_TASK STATEMENT_
After locating "neighbors) 2.185 Å" in the listing below, copy that line and each one after it exactly, ending with the line that has "Å (K2NiF4 type)]".
# # # # #
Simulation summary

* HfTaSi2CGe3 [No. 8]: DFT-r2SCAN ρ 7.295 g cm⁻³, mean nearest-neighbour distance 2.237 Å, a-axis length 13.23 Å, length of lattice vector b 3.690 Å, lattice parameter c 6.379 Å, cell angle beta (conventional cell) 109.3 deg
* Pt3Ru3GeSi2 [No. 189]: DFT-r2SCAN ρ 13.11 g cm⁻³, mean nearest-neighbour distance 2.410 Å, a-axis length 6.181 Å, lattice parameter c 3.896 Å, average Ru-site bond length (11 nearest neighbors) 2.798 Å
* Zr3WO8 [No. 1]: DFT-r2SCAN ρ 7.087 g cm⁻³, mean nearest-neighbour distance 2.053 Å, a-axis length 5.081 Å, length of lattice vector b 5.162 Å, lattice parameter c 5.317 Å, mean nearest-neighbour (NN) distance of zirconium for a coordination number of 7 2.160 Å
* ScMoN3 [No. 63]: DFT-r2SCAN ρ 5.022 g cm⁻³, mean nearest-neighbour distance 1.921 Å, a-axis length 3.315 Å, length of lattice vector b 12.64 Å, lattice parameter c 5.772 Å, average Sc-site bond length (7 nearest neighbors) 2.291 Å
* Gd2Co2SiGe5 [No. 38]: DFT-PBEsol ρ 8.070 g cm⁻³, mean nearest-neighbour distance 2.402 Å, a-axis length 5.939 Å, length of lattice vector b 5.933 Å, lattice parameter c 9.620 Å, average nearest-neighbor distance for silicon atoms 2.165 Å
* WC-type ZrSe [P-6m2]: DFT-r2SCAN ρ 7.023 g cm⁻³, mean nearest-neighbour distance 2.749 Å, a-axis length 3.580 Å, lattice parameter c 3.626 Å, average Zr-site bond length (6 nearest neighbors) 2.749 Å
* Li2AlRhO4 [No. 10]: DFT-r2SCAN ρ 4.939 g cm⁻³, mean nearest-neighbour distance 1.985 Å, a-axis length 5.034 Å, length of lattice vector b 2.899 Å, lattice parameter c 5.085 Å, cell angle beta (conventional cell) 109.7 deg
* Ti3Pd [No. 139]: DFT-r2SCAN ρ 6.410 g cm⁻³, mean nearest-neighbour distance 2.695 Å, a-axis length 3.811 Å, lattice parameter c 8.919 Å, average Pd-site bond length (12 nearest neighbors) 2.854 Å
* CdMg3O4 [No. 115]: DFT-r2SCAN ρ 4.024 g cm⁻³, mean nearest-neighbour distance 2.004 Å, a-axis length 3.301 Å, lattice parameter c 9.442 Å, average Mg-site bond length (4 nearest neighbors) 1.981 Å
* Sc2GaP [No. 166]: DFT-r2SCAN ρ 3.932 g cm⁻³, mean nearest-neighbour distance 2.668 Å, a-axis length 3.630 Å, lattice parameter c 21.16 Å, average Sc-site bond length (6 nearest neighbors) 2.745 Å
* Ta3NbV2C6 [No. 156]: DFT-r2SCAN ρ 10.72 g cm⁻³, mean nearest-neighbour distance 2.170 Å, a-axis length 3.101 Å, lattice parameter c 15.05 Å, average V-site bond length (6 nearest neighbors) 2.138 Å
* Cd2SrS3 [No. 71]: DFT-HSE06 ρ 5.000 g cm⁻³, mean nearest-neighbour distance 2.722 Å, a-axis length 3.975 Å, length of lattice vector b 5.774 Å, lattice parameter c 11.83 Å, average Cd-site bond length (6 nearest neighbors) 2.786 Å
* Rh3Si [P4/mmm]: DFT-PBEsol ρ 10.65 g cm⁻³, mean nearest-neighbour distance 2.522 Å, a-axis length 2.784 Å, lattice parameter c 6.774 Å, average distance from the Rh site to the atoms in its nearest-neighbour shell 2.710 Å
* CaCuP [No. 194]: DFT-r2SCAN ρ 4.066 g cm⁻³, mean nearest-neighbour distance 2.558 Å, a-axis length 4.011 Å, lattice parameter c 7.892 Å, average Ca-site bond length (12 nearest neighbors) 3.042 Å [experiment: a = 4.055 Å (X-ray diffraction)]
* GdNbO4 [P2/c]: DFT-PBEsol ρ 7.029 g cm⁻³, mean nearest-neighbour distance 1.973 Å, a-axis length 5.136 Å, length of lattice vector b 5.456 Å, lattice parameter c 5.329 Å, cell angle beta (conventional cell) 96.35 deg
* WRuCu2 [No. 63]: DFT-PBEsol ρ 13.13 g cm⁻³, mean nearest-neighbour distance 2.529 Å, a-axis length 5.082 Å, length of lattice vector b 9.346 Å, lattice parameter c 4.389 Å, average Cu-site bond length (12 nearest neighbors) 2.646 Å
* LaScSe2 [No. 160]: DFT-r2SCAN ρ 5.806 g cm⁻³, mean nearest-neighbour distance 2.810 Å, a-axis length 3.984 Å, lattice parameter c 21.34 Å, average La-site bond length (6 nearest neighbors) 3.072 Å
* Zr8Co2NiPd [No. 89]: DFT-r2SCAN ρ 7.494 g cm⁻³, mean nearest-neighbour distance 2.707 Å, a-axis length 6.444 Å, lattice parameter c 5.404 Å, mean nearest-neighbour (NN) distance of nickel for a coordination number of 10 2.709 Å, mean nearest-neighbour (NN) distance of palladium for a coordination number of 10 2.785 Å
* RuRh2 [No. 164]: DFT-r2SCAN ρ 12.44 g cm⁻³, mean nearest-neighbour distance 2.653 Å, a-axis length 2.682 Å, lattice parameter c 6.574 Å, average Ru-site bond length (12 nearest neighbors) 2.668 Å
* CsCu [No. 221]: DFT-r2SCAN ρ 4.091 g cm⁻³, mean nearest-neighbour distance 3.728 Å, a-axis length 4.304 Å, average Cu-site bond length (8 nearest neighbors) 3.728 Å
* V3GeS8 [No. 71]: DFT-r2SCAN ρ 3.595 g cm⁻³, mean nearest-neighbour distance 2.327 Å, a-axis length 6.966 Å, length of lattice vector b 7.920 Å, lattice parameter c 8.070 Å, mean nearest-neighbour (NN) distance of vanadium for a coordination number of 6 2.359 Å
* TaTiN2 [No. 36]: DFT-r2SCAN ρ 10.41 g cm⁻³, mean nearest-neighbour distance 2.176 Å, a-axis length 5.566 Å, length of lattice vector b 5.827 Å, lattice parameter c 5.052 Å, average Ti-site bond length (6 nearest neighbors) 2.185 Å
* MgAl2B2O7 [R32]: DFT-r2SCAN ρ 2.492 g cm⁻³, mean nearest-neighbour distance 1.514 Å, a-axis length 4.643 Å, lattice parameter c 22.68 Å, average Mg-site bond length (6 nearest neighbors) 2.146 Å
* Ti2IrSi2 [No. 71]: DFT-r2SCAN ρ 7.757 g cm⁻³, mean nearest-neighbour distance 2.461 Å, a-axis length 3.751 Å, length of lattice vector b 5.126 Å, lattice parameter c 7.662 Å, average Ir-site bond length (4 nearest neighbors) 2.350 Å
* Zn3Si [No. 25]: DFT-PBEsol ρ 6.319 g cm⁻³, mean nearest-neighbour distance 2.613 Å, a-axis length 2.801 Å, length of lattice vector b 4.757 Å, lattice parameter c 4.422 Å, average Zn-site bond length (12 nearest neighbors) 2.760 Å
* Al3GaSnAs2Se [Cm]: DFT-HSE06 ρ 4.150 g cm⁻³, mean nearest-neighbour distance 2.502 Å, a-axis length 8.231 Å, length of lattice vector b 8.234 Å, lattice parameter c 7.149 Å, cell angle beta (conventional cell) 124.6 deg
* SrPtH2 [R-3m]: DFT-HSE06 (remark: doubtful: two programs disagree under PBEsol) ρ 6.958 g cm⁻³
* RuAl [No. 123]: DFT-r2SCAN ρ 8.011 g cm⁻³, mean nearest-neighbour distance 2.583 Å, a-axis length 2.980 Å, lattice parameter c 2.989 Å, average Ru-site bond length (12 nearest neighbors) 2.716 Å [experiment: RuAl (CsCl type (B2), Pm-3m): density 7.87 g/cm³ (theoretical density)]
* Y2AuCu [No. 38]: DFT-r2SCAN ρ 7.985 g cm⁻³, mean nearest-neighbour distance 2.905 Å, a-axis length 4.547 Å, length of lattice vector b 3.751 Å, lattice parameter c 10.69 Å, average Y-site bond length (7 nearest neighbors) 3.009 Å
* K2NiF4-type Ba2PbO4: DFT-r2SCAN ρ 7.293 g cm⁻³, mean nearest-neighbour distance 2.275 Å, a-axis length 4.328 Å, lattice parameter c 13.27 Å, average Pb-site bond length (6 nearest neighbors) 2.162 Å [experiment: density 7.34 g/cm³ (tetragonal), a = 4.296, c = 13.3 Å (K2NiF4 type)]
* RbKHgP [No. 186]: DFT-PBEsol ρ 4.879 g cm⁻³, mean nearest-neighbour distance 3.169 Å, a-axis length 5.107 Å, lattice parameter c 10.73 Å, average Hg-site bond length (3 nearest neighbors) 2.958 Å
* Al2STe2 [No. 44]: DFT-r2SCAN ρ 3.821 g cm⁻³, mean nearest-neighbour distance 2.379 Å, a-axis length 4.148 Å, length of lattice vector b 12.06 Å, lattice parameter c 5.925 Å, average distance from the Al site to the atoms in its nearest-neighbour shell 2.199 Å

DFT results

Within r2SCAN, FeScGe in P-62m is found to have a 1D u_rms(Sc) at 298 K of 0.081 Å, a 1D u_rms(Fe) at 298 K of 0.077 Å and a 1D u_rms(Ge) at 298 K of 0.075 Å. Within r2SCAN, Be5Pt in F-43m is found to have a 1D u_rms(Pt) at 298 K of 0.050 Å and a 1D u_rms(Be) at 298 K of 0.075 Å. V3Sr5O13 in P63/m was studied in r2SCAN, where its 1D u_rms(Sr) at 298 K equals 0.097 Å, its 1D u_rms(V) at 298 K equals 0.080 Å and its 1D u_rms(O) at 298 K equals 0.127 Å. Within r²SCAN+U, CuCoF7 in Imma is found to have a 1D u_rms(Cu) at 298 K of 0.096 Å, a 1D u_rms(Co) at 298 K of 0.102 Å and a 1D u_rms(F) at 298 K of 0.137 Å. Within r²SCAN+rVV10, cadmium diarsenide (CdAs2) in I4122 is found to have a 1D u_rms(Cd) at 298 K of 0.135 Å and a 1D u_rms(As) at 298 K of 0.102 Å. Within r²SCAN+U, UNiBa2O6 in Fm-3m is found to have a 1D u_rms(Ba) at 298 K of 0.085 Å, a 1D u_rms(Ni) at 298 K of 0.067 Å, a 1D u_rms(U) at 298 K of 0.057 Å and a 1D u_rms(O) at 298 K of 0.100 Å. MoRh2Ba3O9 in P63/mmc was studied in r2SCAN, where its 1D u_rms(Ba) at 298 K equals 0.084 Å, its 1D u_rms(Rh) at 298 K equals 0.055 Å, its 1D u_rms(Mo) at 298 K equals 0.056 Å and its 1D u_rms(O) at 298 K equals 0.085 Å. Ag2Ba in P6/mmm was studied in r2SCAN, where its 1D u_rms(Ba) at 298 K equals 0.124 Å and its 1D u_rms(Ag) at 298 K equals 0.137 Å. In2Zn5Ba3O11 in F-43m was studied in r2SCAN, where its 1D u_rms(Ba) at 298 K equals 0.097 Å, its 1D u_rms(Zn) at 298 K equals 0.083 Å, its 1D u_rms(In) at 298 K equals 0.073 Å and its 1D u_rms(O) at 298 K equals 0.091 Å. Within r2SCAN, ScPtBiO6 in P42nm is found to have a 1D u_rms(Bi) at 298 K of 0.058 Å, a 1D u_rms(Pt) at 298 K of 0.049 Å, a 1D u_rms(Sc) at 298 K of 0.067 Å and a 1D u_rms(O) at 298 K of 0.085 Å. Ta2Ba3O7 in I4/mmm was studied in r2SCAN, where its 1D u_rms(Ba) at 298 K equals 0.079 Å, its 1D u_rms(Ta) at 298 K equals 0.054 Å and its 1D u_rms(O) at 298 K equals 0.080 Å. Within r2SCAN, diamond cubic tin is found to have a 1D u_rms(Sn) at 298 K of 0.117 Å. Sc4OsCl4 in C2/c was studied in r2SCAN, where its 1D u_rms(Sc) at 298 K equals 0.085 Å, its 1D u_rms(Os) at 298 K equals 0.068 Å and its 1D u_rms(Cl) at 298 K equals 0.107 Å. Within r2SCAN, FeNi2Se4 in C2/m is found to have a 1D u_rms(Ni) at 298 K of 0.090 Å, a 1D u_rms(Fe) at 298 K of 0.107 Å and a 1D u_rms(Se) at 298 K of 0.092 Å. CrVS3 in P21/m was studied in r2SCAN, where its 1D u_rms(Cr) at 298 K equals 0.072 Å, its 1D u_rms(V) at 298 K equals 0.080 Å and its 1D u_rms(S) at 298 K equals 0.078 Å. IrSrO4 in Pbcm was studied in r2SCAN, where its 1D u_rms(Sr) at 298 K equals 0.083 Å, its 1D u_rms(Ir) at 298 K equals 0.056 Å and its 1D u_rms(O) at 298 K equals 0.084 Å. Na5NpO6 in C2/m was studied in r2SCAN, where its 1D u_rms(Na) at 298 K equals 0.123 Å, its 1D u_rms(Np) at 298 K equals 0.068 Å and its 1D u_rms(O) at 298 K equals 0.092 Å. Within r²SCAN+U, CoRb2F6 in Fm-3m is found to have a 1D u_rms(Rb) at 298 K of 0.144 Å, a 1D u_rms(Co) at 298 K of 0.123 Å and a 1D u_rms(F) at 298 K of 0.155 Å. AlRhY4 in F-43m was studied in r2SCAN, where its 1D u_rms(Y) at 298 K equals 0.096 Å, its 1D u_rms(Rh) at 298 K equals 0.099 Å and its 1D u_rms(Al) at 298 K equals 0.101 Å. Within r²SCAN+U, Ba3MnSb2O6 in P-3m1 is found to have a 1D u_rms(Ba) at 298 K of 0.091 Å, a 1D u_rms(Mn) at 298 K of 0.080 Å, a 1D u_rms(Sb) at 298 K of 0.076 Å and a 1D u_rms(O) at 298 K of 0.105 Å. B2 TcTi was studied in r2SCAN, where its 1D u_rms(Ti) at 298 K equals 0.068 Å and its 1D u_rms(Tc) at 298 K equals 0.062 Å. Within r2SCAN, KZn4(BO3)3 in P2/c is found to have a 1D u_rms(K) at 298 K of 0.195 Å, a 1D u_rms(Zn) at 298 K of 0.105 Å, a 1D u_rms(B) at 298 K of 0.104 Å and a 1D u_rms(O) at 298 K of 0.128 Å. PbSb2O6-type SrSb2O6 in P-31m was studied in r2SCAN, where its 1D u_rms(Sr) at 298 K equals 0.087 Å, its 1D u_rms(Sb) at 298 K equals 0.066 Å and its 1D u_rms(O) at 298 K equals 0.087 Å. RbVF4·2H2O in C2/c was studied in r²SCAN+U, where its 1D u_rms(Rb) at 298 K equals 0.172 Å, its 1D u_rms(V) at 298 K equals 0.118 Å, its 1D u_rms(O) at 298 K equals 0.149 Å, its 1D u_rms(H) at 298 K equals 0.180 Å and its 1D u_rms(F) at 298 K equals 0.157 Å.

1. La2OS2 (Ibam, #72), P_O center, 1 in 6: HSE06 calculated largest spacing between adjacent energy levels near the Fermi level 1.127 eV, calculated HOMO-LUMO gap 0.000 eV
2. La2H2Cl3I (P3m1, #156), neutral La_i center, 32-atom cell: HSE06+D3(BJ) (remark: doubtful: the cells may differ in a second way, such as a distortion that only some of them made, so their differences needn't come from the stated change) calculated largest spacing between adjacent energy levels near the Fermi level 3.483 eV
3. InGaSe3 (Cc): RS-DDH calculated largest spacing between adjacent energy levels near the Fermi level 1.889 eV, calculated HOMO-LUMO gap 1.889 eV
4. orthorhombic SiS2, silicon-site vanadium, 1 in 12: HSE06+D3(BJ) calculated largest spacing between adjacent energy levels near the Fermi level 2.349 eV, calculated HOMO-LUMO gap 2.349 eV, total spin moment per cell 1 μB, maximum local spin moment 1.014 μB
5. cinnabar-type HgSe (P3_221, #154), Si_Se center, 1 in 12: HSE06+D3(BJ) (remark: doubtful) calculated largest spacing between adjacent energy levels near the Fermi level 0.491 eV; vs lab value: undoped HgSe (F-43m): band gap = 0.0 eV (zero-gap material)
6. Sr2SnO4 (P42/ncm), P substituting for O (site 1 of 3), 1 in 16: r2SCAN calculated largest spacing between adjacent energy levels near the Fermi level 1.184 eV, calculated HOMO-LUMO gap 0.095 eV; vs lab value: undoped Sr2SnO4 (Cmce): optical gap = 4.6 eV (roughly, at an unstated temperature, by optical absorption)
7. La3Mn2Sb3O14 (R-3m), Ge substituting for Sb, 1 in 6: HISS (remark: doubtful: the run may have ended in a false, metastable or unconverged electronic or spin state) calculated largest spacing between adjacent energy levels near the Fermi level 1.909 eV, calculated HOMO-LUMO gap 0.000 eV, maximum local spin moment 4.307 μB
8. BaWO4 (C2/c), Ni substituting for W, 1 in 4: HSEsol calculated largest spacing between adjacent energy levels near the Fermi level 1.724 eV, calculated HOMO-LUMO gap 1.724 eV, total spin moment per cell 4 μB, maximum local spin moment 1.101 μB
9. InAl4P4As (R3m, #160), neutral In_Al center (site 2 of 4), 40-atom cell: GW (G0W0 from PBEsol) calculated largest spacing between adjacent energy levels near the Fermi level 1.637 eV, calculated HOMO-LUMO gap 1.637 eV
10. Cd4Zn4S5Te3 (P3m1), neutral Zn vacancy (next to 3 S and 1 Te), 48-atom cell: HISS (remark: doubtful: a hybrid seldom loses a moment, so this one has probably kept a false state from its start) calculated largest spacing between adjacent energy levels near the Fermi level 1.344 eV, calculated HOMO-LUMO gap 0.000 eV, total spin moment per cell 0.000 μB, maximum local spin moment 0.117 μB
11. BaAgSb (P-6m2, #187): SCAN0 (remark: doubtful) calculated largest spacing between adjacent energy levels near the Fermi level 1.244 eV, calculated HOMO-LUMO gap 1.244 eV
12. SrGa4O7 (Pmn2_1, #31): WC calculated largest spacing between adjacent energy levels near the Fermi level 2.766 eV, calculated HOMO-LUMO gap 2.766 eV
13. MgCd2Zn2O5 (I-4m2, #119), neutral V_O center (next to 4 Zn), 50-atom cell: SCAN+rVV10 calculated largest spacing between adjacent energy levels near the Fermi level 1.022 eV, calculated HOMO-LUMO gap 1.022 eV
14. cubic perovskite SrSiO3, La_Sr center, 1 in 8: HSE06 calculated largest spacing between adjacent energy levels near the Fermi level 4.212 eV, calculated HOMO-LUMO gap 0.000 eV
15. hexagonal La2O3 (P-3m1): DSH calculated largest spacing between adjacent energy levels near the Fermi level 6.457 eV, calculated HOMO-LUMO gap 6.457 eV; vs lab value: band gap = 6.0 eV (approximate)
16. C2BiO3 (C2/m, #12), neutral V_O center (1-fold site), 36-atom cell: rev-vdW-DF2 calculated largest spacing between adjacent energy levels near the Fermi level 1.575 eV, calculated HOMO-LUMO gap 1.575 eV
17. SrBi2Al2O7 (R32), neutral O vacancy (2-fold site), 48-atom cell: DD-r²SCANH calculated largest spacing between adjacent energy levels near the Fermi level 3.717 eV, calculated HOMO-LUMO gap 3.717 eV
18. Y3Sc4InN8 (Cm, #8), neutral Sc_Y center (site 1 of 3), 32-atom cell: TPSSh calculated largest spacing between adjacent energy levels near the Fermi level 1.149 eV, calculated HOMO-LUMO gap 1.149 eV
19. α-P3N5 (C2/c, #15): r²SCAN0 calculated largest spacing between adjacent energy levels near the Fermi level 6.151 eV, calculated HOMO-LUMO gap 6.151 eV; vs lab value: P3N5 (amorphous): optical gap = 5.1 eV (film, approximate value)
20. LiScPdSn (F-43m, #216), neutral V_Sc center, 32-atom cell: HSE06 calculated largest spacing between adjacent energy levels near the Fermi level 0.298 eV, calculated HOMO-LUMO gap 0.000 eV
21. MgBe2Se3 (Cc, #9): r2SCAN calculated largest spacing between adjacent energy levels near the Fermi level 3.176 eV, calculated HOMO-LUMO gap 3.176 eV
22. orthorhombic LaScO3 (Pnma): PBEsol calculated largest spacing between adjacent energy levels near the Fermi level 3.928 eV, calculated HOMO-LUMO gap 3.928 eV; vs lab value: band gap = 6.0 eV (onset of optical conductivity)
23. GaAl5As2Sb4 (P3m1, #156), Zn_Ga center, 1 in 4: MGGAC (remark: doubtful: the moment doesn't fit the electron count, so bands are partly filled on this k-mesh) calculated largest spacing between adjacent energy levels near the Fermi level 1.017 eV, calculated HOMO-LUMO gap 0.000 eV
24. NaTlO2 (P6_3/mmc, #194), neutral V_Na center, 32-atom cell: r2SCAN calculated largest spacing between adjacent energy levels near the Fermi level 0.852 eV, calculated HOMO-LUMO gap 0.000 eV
# # # # #
_RESULT OF THE EXERCISE_
* TaTiN2 [No. 36]: DFT-r2SCAN ρ 10.41 g cm⁻³, mean nearest-neighbour distance 2.176 Å, a-axis length 5.566 Å, length of lattice vector b 5.827 Å, lattice parameter c 5.052 Å, average Ti-site bond length (6 nearest neighbors) 2.185 Å
* MgAl2B2O7 [R32]: DFT-r2SCAN ρ 2.492 g cm⁻³, mean nearest-neighbour distance 1.514 Å, a-axis length 4.643 Å, lattice parameter c 22.68 Å, average Mg-site bond length (6 nearest neighbors) 2.146 Å
* Ti2IrSi2 [No. 71]: DFT-r2SCAN ρ 7.757 g cm⁻³, mean nearest-neighbour distance 2.461 Å, a-axis length 3.751 Å, length of lattice vector b 5.126 Å, lattice parameter c 7.662 Å, average Ir-site bond length (4 nearest neighbors) 2.350 Å
* Zn3Si [No. 25]: DFT-PBEsol ρ 6.319 g cm⁻³, mean nearest-neighbour distance 2.613 Å, a-axis length 2.801 Å, length of lattice vector b 4.757 Å, lattice parameter c 4.422 Å, average Zn-site bond length (12 nearest neighbors) 2.760 Å
* Al3GaSnAs2Se [Cm]: DFT-HSE06 ρ 4.150 g cm⁻³, mean nearest-neighbour distance 2.502 Å, a-axis length 8.231 Å, length of lattice vector b 8.234 Å, lattice parameter c 7.149 Å, cell angle beta (conventional cell) 124.6 deg
* SrPtH2 [R-3m]: DFT-HSE06 (remark: doubtful: two programs disagree under PBEsol) ρ 6.958 g cm⁻³
* RuAl [No. 123]: DFT-r2SCAN ρ 8.011 g cm⁻³, mean nearest-neighbour distance 2.583 Å, a-axis length 2.980 Å, lattice parameter c 2.989 Å, average Ru-site bond length (12 nearest neighbors) 2.716 Å [experiment: RuAl (CsCl type (B2), Pm-3m): density 7.87 g/cm³ (theoretical density)]
* Y2AuCu [No. 38]: DFT-r2SCAN ρ 7.985 g cm⁻³, mean nearest-neighbour distance 2.905 Å, a-axis length 4.547 Å, length of lattice vector b 3.751 Å, lattice parameter c 10.69 Å, average Y-site bond length (7 nearest neighbors) 3.009 Å
* K2NiF4-type Ba2PbO4: DFT-r2SCAN ρ 7.293 g cm⁻³, mean nearest-neighbour distance 2.275 Å, a-axis length 4.328 Å, lattice parameter c 13.27 Å, average Pb-site bond length (6 nearest neighbors) 2.162 Å [experiment: density 7.34 g/cm³ (tetragonal), a = 4.296, c = 13.3 Å (K2NiF4 type)]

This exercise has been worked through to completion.